2. The method of claim 1, wherein each of recognizing the predetermined elements and the classifying of the recognized predetermined elements implement artificial intelligence.
3. The method of claim 2, further comprising creating tactile selection zones in the enriched video content, each tactile selection zone being associated with one or more selected elements to which one or more capsules have been associated, so that a tactile action on one of the tactile selection zones causes a capsule associated with the one of the tactile selection zones to be displayed.
4. The method of claim 3, wherein creating the one or more capsules comprises including an additional video in the one or more capsules.
5. The method of claim 4, wherein creating the one or more capsules comprises including an online store in the one or more capsules.
6. The method of claim 5, wherein creating the one or more capsules comprises including a viewable document in the one or more capsules.
7. A service platform for video content creators, implementing the method according to claim 1, the service platform comprising a video player equipped with an identification/authentication device and connected to a database, the video player implementing a set of artificial intelligence algorithms designed to recognize elements in an initial video content, classify the elements thus recognized and create capsules associated with each recognized element and designed to be inserted into the initial video content.

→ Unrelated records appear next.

Properties predicted by machine learning for known or invented materials:

When a-ZrO₂–SnO₂ (87 mol% ZrO₂, 13 mol% SnO₂) is calculated with ML-r²SCAN+rVV10 (remark: a learned potential made the glass), the dens. is 5.7 g/cc.
We ran ML-r²SCAN+rVV10 on a-TeO₂–TiO₂ (67 mol% TeO₂, 33 mol% TiO₂) (remark: a learned potential made the glass) and found that its dens. is 5.1 g/cc.
When a-Si₀.₆₇Al₀.₂₄Y₀.₀₉O₀.₇₃N₀.₇₃ is calculated with ML-r²SCAN+rVV10 (remark: a learned potential made the glass), the dens. is 3.1 g/cc.
When a-Al₂O₃–SrO (61.3 mol% Al₂O₃, 38.7 mol% SrO) is calculated with ML-r²SCAN+rVV10 (remark: a learned potential made the glass), the dens. is 3.4 g/cc.
We ran ML-r2SCAN on a-Co₅₈B₄₂ (at.%) (remark: a learned potential made the glass) and found that its dens. is 7.6 g/cc.
When a-In₂O₃–GeO₂–ZnO (63.9 mol% In₂O₃, 19.7 mol% GeO₂, 16.4 mol% ZnO) is calculated with ML-r²SCAN+rVV10 (remark: a learned potential made the glass), the dens. is 6.5 g/cc.
We ran ML-r²SCAN+rVV10 on amorphous Si57Zr24Al19 oxide (remark: a learned potential made the glass) and found that its dens. is 3.1 g/cc.
We ran ML-r²SCAN+rVV10 on a-(ZrO₂)₀.₆₈₄(La₂O₃)₀.₁₆₄(B₂O₃)₀.₁₅₁ (remark: a learned potential made the glass) and found that its dens. is 5.2 g/cc.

8. The service platform according to claim 7, wherein the content of the capsules thus created are retrieved by accessing a Cloud or, via digital networks or the Web, marketplaces as well as content platforms.
9. The service platform of claim 8, wherein the service platform is a service as a software application.
10. The method of claim 1, wherein creating the one or more capsules comprises including an additional video in the one or more capsules.
11. The method of claim 1, wherein creating the one or more capsules comprises including an online store in the one or more capsules.
12. The method of claim 1, wherein creating the one or more capsules comprises including a viewable document in the one or more capsules.